* **TRY IT**:
Filter the entries down to the lines containing "learned", and copy those lines.

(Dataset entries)
BEGIN
Relaxed structures: GeSb4STe6

In GeSb4STe6, every Sb atom was replaced by Sc or As. Each began in the structure of GeSb4STe6, and the atoms and the lattice relaxed within its symmetry.

GeSb4STe6 (P-3m1), relaxed in LDA (VASP):
{"group": "P-3m1", "cell": {"a": 4.182, "c": 22.779}, "sites": [["Ge", "1a", 0, 0, 0], ["S", "1b", 0, 0, 0.5], ["Sb", "2d", "1/3", "2/3", 0.1611], ["Sb", "2d", "1/3", "2/3", 0.4305], ["Te", "2c", 0, 0, 0.2371], ["Te", "2d", "1/3", "2/3", 0.6455], ["Te", "2d", "1/3", "2/3", 0.9267]]}

GeAs4STe6 (P-3m1), relaxed in LDA (VASP):
{"group": "P-3m1", "cell": {"a": 3.984, "c": 22.058}, "sites": [["As", "2d", "1/3", "2/3", 0.1637], ["As", "2d", "1/3", "2/3", 0.4338], ["Ge", "1a", 0, 0, 0], ["S", "1b", 0, 0, 0.5], ["Te", "2c", 0, 0, 0.2357], ["Te", "2d", "1/3", "2/3", 0.6385], ["Te", "2d", "1/3", "2/3", 0.9203]]}

GeAs4STe6 (P-3m1), held on the lattice of GeSb4STe6, relaxed in r2SCAN+rVV10 (our DFT code):
{"group": "P-3m1", "cell": {"a": 4.216, "c": 23.715}, "sites": [["As", "2d", "1/3", "2/3", 0.1512], ["As", "2d", "1/3", "2/3", 0.4374], ["Ge", "1a", 0, 0, 0], ["S", "1b", 0, 0, 0.5], ["Te", "2c", 0, 0, 0.2151], ["Te", "2d", "1/3", "2/3", 0.6269], ["Te", "2d", "1/3", "2/3", 0.9268]]}

GeAs4STe6 (P-3m1), held on the lattice of GeSb4STe6, relaxed in rVV10 (our DFT code):
{"group": "P-3m1", "cell": {"a": 4.314, "c": 23.658}, "sites": [["As", "2d", "1/3", "2/3", 0.1577], ["As", "2d", "1/3", "2/3", 0.4343], ["Ge", "1a", 0, 0, 0], ["S", "1b", 0, 0, 0.5], ["Te", "2c", 0, 0, 0.2228], ["Te", "2d", "1/3", "2/3", 0.6313], ["Te", "2d", "1/3", "2/3", 0.9236]]}
Relaxed structures: HgCdSeTe

One point defect at a time was put into HgCdSeTe: Te-on-Se antisite; Hg vacancy. The perfect cell has 28 atoms. Its lattice was held, and the atoms relaxed.

A neutral Te-on-Se antisite in HgCdSeTe (R3m), 28-atom cell, relaxed in PBE (Quantum ESPRESSO):
{"group": "R3", "cell": {"a": 12.081, "c": 22.282}, "sites": [["Cd", "3a", 0, 0, 0.2115], ["Cd", "9b", 0.0481, 0.8104, 0.8871], ["Cd", "9b", 0.1442, 0.429, 0.2191], ["Hg", "3a", 0, 0, 0.7106], ["Hg", "9b", 0.0494, 0.8017, 0.3776], ["Hg", "9b", 0.1391, 0.4275, 0.7092], ["Se", "9b", 0.0446, 0.8099, 0.0067], ["Se", "9b", 0.1444, 0.4312, 0.339], ["Te", "3a", 0, 0, 0.3386], ["Te", "3a", 0, 0, 0.8395], ["Te", "9b", 0.0486, 0.8084, 0.5066], ["Te", "9b", 0.1402, 0.4253, 0.8379]]}

A neutral Hg vacancy in HgCdSeTe (R3m), 28-atom cell, relaxed in PBE (Quantum ESPRESSO):
{"group": "R3", "cell": {"a": 12.081, "c": 22.282}, "sites": [["Cd", "3a", 0, 0, 0.5064], ["Cd", "9b", 0.0433, 0.8183, 0.173], ["Cd", "9b", 0.1392, 0.4235, 0.5087], ["Hg", "9b", 0.0583, 0.8139, 0.6601], ["Hg", "9b", 0.1199, 0.4248, 0.992], ["Se", "3a", 0, 0, 0.6263], ["Se", "9b", 0.0386, 0.8029, 0.2927], ["Se", "9b", 0.1474, 0.4345, 0.6274], ["Te", "3a", 0, 0, 0.1128], ["Te", "9b", 0.048, 0.8106, 0.7919], ["Te", "9b", 0.145, 0.4261, 0.1239]]}
Relaxed crystal structures

Y2Ge (P-62m), relaxed in PBEsol:
{"group": "P-62m", "cell": {"a": 7.851, "c": 4.161}, "sites": [["Y", "3f", 0.4045, 0, 0], ["Y", "3g", 0.7357, 0, 0.5], ["Ge", "1a", 0, 0, 0], ["Ge", "2d", "1/3", "2/3", 0.5]]}

Relaxed structures: InGaSSe

In a sheet of InGaSSe, every In atom was replaced by Cu, Ag or Au. Each began in the structure of InGaSSe, and the atoms and the in-plane lattice relaxed within its symmetry.

A sheet of CuGaSSe, unstable to distortion according to a learned potential, relaxed in PBE (GPAW):
4
Lattice="3.8381 0 0 -1.9191 3.3239 0 0 0 17.6956" pbc="T T F"
Se 0 2.216 7.102
Cu 0 0 7.595
Ga 0 0 10.02
S 0 2.216 11.056

A sheet of AuGaSSe, unstable to distortion according to a learned potential, relaxed in PBE (GPAW):
4
Lattice="3.8808 0 0 -1.9404 3.3608 0 0 0 17.8418" pbc="T T F"
Se 0 2.241 6.695
Au 0 0 7.788
Ga 0 0 10.298
S 0 2.241 11.297
Relaxed crystal structures

Ca2AlVO6 (P21/c), relaxed in r2SCAN+U:
{"group": "P2_1/n", "cell": {"a": 5.248, "b": 5.267, "c": 7.422, "beta": 90.03}, "sites": [["Ca", "4e", 0.9951, 0.0276, 0.2496], ["Al", "2c", 0, 0.5, 0], ["V", "2b", 0.5, 0, 0], ["O", "4e", 0.0582, 0.4913, 0.2516], ["O", "4e", 0.7179, 0.279, 0.0304], ["O", "4e", 0.2214, 0.2183, 0.9699]]}

Ca4CrTiV2O12 (P-1), relaxed in r2SCAN+U:
{"group": "P-1", "cell": {"a": 5.33, "b": 5.411, "c": 7.502, "alpha": 90, "beta": 89.94, "gamma": 90.05}, "sites": [["Ca", "2i", 0.9901, 0.0426, 0.2506], ["Ca", "2i", 0.5085, 0.5398, 0.251], ["Cr", "1c", 0, 0.5, 0], ["V", "1d", 0.5, 0, 0], ["Ti", "1f", 0.5, 0, 0.5], ["V", "1g", 0, 0.5, 0.5], ["O", "2i", 0.071, 0.4852, 0.2568], ["O", "2i", 0.4253, 0.9833, 0.2432], ["O", "2i", 0.7071, 0.2778, 0.0391], ["O", "2i", 0.2221, 0.2085, 0.963], ["O", "2i", 0.7901, 0.793, 0.4606], ["O", "2i", 0.2943, 0.7104, 0.5391]]}

Ca4RhV3O12 (P-1), relaxed in r2SCAN+U:
{"group": "P-1", "cell": {"a": 5.328, "b": 5.403, "c": 7.522, "alpha": 89.79, "beta": 89.92, "gamma": 90.8}, "sites": [["Ca", "2i", 0.9939, 0.0426, 0.2533], ["Ca", "2i", 0.5132, 0.5458, 0.2529], ["Rh", "1c", 0, 0.5, 0], ["V", "1d", 0.5, 0, 0], ["V", "1g", 0, 0.5, 0.5], ["V", "1f", 0.5, 0, 0.5], ["O", "2i", 0.0749, 0.4842, 0.2609], ["O", "2i", 0.4252, 0.9812, 0.2444], ["O", "2i", 0.6947, 0.2836, 0.0415], ["O", "2i", 0.2143, 0.1973, 0.961], ["O", "2i", 0.7883, 0.7875, 0.4594], ["O", "2i", 0.2959, 0.7214, 0.5383]]}

Ca4CrV3O12 (P-1), relaxed in r2SCAN+U:
{"group": "P-1", "cell": {"a": 5.32, "b": 5.372, "c": 7.483, "alpha": 89.95, "beta": 89.95, "gamma": 90.83}, "sites": [["Ca", "2i", 0.9935, 0.0372, 0.2508], ["Ca", "2i", 0.5102, 0.5395, 0.2503], ["Cr", "1c", 0, 0.5, 0], ["V", "1d", 0.5, 0, 0], ["V", "1g", 0, 0.5, 0.5], ["V", "1f", 0.5, 0, 0.5], ["O", "2i", 0.0678, 0.4887, 0.2572], ["O", "2i", 0.4292, 0.9819, 0.2446], ["O", "2i", 0.7071, 0.2788, 0.0388], ["O", "2i", 0.2197, 0.2094, 0.9656], ["O", "2i", 0.7881, 0.788, 0.4626], ["O", "2i", 0.2956, 0.7206, 0.5373]]}

Sr4CrV3O12 (Cmmm), relaxed in r2SCAN+U:
{"group": "Cmmm", "cell": {"a": 7.665, "b": 7.758, "c": 7.657}, "sites": [["Sr", "8m", 0.25, 0.25, 0.2504], ["Cr", "2a", 0, 0, 0], ["V", "2b", 0.5, 0, 0], ["V", "2c", 0.5, 0, 0.5], ["V", "2d", 0, 0, 0.5], ["O", "4g", 0.2563, 0, 0], ["O", "4h", 0.2574, 0, 0.5], ["O", "4i", 0, 0.2548, 0], ["O", "4j", 0, 0.2503, 0.5], ["O", "4k", 0, 0, 0.2572], ["O", "4l", 0, 0.5, 0.2452]]}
END
* **WRITTEN SOLUTION**:
A sheet of CuGaSSe, unstable to distortion according to a learned potential, relaxed in PBE (GPAW):
A sheet of AuGaSSe, unstable to distortion according to a learned potential, relaxed in PBE (GPAW):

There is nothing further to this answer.